What you should do | Below are several entries. Transcribe exactly those lines that fall from the one with "(Pnma) (24-atom supercell)." through the one with "of 294.7 kJ/mol.", end lines included.

(Source records)
Computed values

r²SCAN+rVV10 predicts that NbMoTe4 (space group Amm2) (+0.8% uniaxial strain along [100]) has a D(E) averaged from about 0.2 eV below to about 0.2 eV above EF of 0.527 states/eV per atom, a ΔE vs. the undeformed cell of 0.517 meV/atom and a uniaxial stress (tension positive) of 0.823 GPa.
PBEsol gives Sr2Mo2NO5 (space group P4/mmm) a D(E) averaged from about 0.2 eV below to about 0.2 eV above EF of 0.235 states/eV per atom, a polycrystalline shear modulus in the Voigt-Reuss-Hill approximation of 104.3 GPa, an isotropic Young's modulus in the Voigt–Reuss–Hill (VRH) scheme of 267.3 GPa, an elastic stiffness constant C11 of 398.6 GPa, an elastic stiffness constant C12 of 117.8 GPa and an elastic stiffness constant C13 of 101.5 GPa.
N12-SX predicts that Hf2Zr2Al3 (space group P6/mmm) (+1% biaxial strain in the (0001) plane) has a D(E) averaged from about 0.2 eV below to about 0.2 eV above EF of 0.286 states/eV per atom.
r²SCAN+rVV10 gives Ru4Pd4Ni (space group I4/mmm, no. 139) a D(E) averaged from about 0.2 eV below to about 0.2 eV above EF of 1.427 states/eV per atom.
PBEsol gives Au3Pd7 (space group C2/m) a D(E) averaged from about 0.2 eV below to about 0.2 eV above EF of 1.286 states/eV per atom, a polycrystalline shear modulus in the Voigt-Reuss-Hill approximation of 50.02 GPa, an isotropic Young's modulus in the Voigt–Reuss–Hill (VRH) scheme of 138.3 GPa, a ν_VRH of 0.382, a polycrystalline longitudinal sound velocity of 4.244 km/s and a transverse elastic wave velocity in the polycrystal of 1.855 km/s.
SCAN predicts that Y2Ru3Cu (space group R-3m) has a D(E) averaged from about 0.2 eV below to about 0.2 eV above EF of 0.938 states/eV per atom.
MS2 predicts that Y2RuCo3 (space group R-3m, no. 166) has a D(E) averaged from about 0.2 eV below to about 0.2 eV above EF of 0.672 states/eV per atom, a spin polarisation near the Fermi level of 3.37 % and a maximum local spin moment of 1.364 μB.
PBEsol predicts that Ti2PtCuAl2 (space group P-6m2, no. 187) (-2.4% uniaxial strain along [1-100]) has a D(E) averaged from about 0.2 eV below to about 0.2 eV above EF of 0.862 states/eV per atom, a ΔE vs. the undeformed cell of 5.932 meV/atom and a uniaxial stress (tension positive) of -5.343 GPa.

Within r²SCAN, CdMg2N2 (P-3m1) is found to have a volume of 12.6 Å³/atom.

tetragonal WTa (No. 129) was studied in EAM (force field), where its volume equals 16.8 Å³/atom.

Within PBEsol+D3(BJ), cubic AlInSi (No. 216) is found to have a volume of 20.7 Å³/atom.

MgHgS2 (P-4m2) (-2% biaxial strain in the (001) plane) was studied in PBEsol, where its volume equals 23.7 Å³/atom.

Within PET-OMat-S (machine-learned potential), LiNi2Sn (Fm-3m) is found to have a volume of 13.4 Å³/atom. In experiments on LiNi2Sn (Fm-3m), the volume is 13.25 Å³/atom (diffraction).

tetragonal Al₂SbP (No. 115) was studied in PET-OMAD-S (machine-learned potential), where its volume equals 24.4 Å³/atom.

wurtzite MgSe (P63mc) was studied in PBEsol, where its volume equals 26.1 Å³/atom.

TaSiC2 (P3m1) was studied in r²SCAN+D3(BJ)-ATM, where its volume equals 12.2 Å³/atom.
Calculated properties

Q: What does r2SCAN give for the point defect V_Ir^{0} in Cu1 Ir1 O4 (I41md) (24-atom supercell)?
A: The mean outward shift of the defect site's first shell of neighbours is 0.100 Å and the largest shift of a host atom is 0.614 Å.

Task: estimate the r2SCAN result for the point defect Zn_Al^{0} (4-fold site) in Al3 La2 Pd4 Zn1 (C222) (30-atom supercell).
Answer: mean outward shift of the defect site's first shell of neighbours 0.032 Å and largest shift of a host atom 0.036 Å

Q: What does PBEsol give for the point defect S_Se^{0} (site 1 of 4) in Pb6 S3 Se4 Sn1 (P1) (28-atom supercell)?
A: The mean outward shift of the defect site's first shell of neighbours is -0.056 Å and the largest shift of a host atom is 0.087 Å.

Q: What does r2SCAN give for the point defect V_Co^{0} in Ca2 Co1 N1 Pt1 (P4/mmm) (30-atom supercell) (remark: doubtful)?
A: The mean outward shift of the defect site's first shell of neighbours is -0.042 Å and the largest shift of a host atom is 0.062 Å.

Task: estimate the r2SCAN+D3(BJ) result for a neutral In vacancy (site 8 of 8) in In8TeS3Se4 (Pm) (32-atom cell).
Answer: mean outward shift of the defect site's first shell of neighbours -0.311 Å and largest shift of a host atom 1.418 Å

Q: What does r2SCAN give for the point defect Ti_Ga^{0} in Ga1 Hf1 Ti1 Zn1 (I-4m2) (32-atom supercell)?
A: The mean outward shift of the defect site's first shell of neighbours is 0.003 Å and the largest shift of a host atom is 0.032 Å.

Task: estimate the r2SCAN result for the point defect V_Sc^{0} (next to 8 Au and 6 In) in Au3 In1 Sc2 (P-3m1) (36-atom supercell).
Answer: mean outward shift of the defect site's first shell of neighbours 0.000 Å and largest shift of a host atom 0.185 Å

Task: estimate the r2SCAN result for the point defect Ca_Au^{0} in Al1 Au1 Ca1 (Pnma) (24-atom supercell).
Answer: mean outward shift of the defect site's first shell of neighbours 0.298 Å and largest shift of a host atom 0.368 Å

Q: What does r2SCAN give for the point defect V_O^{0} in O4 Pt1 Rb3 (I4/mmm) (32-atom supercell)?
A: The mean outward shift of the defect site's first shell of neighbours is 0.372 Å and the largest shift of a host atom is 0.542 Å.

Q: What does r2SCAN give for the point defect P_Sb^{0} (site 4 of 5) in Ga3 In3 P1 Sb5 (Cm) (36-atom supercell)?
A: The mean outward shift of the defect site's first shell of neighbours is -0.203 Å and the largest shift of a host atom is 0.225 Å.

Task: estimate the r2SCAN result for the point defect P_Sb^{0} in Al1 In1 P1 Sb1 (P3m1) (36-atom supercell).
Answer: mean outward shift of the defect site's first shell of neighbours -0.198 Å and largest shift of a host atom 0.224 Å

Task: estimate the r2SCAN result for the point defect V_Nb^{0} (site 4 of 4) in In1 Nb15 (Pm-3m) (32-atom supercell).
Answer: mean outward shift of the defect site's first shell of neighbours -0.024 Å and largest shift of a host atom 0.150 Å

At the r2SCAN-D4//PBE0-D3(BJ) level, the gas-phase reaction ZnH(OiPr) → Zn + iPrOH (remark: not checked against measurements) shows a Δ‡H at 298 K (one step) of 248.8 kJ/mol.

At the CCSD(T)//ωB97X-D3(BJ) level, the ligand redistribution BCl3(g) + SiH(CH3)3(g) → BHCl2(g) + SiCl(CH3)3(g) (remark: not checked against measurements) shows an enthalpy of activation at 298 K (singlet pathway, from separated reactants) of 65.7 kJ/mol.

At the ωB97M(2)//PBE0-D3(BJ) level, the gas-phase reaction SiF3(NHtBu) → SiF3(NH2) + Me2C=CH2 (remark: not checked against measurements) shows a Δ‡H at 298 K (one step) of 285.5 kJ/mol.

At the r2SCAN-D4//PBE0-D3(BJ) level, the gas-phase reaction Si(CH3)3(OH) → Si(CH2)(CH3)2 + H2O (remark: the same calculation in ωB97M-V missed its lab check on main-group barriers; the saddle lies below the separated products) shows a one-step enthalpy of activation, 298 K of 294.7 kJ/mol.

At the PBE0-D3(BJ) level, the gas-phase reaction GeI4 + HF → GeFI3 + HI (remark: not checked against measurements; the barrier from the reactants' complex may be much higher) shows a one-step activation enthalpy at 298 K relative to the separated reactants of 118.9 kJ/mol and an entropy of the transition state relative to the separated reactants at 298 K and 1 bar, single step of -127 J/(mol K).

At the PBE0-D3(BJ) level, the gas-phase reaction AlHMe2 + H2O → AlHMe(OH) + CH4 (remark: not checked against measurements; the reactants first form a complex; the barrier from the reactants' complex may be much higher) shows a one-step activation enthalpy at 298 K relative to the separated reactants of -21.8 kJ/mol and an entropy of the transition state relative to the separated reactants at 298 K and 1 bar, single step of -154 J/(mol K).

At the PBE0-D3(BJ)//ωB97X-D3(BJ) level, the gas-phase reaction Ru(EtCp)(dmpd) + SiH(NH2)3 → RuH(dmpd) + Si(NH2)3(cyclo[C(CH2CH3)CHCHCHCH]) (second reactant: a molecular model of a hydride on nitride; surface modeled: silicon nitride; dmpd: 2,4-dimethylpentadienyl) (remark: not checked against measurements; the saddle lies below the separated products; another of the model's groups binds in the highest saddle, which may lie too low) shows an enthalpy of activation at 298 K (singlet pathway, from separated reactants) of 163.7 kJ/mol.

At the PW6B95-D3(BJ)//ωB97X-D3(BJ) level, the oxidative addition Co(CO)3(g) + HI(g) → CoHI(CO)3(g) (remark: the same calculation in ωB97M-V missed its lab check on activation energies) shows an activation enthalpy at 298 K relative to the separated reactants on the doublet surface of -25.1 kJ/mol.

According to CCSD(T)//PBE0-D3(BJ), the gas-phase reaction Se(OtBu)2 → Se(OH)(OtBu) + Me2C=CH2 (remark: not checked against measurements) has a Δ‡H at 298 K (one step) of 225.1 kJ/mol.

According to PBE0-D3(BJ), the gas-phase reaction Zr(NMe2)3(OEt) → ZrH(NMe2)3 + MeCHO (remark: not checked against measurements; the saddle lies below the separated products) has a Δ‡H at 298 K (one step) of 212.3 kJ/mol and a single-step entropy of the transition state relative to the reactants at 298 K and 1 bar of -15 J/(mol K).

At the PBE0-D3(BJ) level, the gas-phase reaction SiH3(NEt2) + NH3 → SiH3(NH2) + HNEt2 (remark: not checked against measurements; the barrier from the reactants' complex may be much higher) shows a one-step activation enthalpy at 298 K relative to the separated reactants of 90.8 kJ/mol and an entropy of the transition state relative to the separated reactants at 298 K and 1 bar, single step of -175 J/(mol K).

At the ωB97M(2)//PBE0-D3(BJ) level, the gas-phase reaction SbH2Br → SbH + HBr (remark: not checked against measurements; the products need a change of spin) shows a Δ‡H at 298 K (one step) of 215.3 kJ/mol.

Answer box |
Task: estimate the r2SCAN result for the point defect Ca_Au^{0} in Al1 Au1 Ca1 (Pnma) (24-atom supercell).
Answer: mean outward shift of the defect site's first shell of neighbours 0.298 Å and largest shift of a host atom 0.368 Å

Q: What does r2SCAN give for the point defect V_O^{0} in O4 Pt1 Rb3 (I4/mmm) (32-atom supercell)?
A: The mean outward shift of the defect site's first shell of neighbours is 0.372 Å and the largest shift of a host atom is 0.542 Å.

Q: What does r2SCAN give for the point defect P_Sb^{0} (site 4 of 5) in Ga3 In3 P1 Sb5 (Cm) (36-atom supercell)?
A: The mean outward shift of the defect site's first shell of neighbours is -0.203 Å and the largest shift of a host atom is 0.225 Å.

Task: estimate the r2SCAN result for the point defect P_Sb^{0} in Al1 In1 P1 Sb1 (P3m1) (36-atom supercell).
Answer: mean outward shift of the defect site's first shell of neighbours -0.198 Å and largest shift of a host atom 0.224 Å

Task: estimate the r2SCAN result for the point defect V_Nb^{0} (site 4 of 4) in In1 Nb15 (Pm-3m) (32-atom supercell).
Answer: mean outward shift of the defect site's first shell of neighbours -0.024 Å and largest shift of a host atom 0.150 Å

At the r2SCAN-D4//PBE0-D3(BJ) level, the gas-phase reaction ZnH(OiPr) → Zn + iPrOH (remark: not checked against measurements) shows a Δ‡H at 298 K (one step) of 248.8 kJ/mol.

At the CCSD(T)//ωB97X-D3(BJ) level, the ligand redistribution BCl3(g) + SiH(CH3)3(g) → BHCl2(g) + SiCl(CH3)3(g) (remark: not checked against measurements) shows an enthalpy of activation at 298 K (singlet pathway, from separated reactants) of 65.7 kJ/mol.

At the ωB97M(2)//PBE0-D3(BJ) level, the gas-phase reaction SiF3(NHtBu) → SiF3(NH2) + Me2C=CH2 (remark: not checked against measurements) shows a Δ‡H at 298 K (one step) of 285.5 kJ/mol.

At the r2SCAN-D4//PBE0-D3(BJ) level, the gas-phase reaction Si(CH3)3(OH) → Si(CH2)(CH3)2 + H2O (remark: the same calculation in ωB97M-V missed its lab check on main-group barriers; the saddle lies below the separated products) shows a one-step enthalpy of activation, 298 K of 294.7 kJ/mol.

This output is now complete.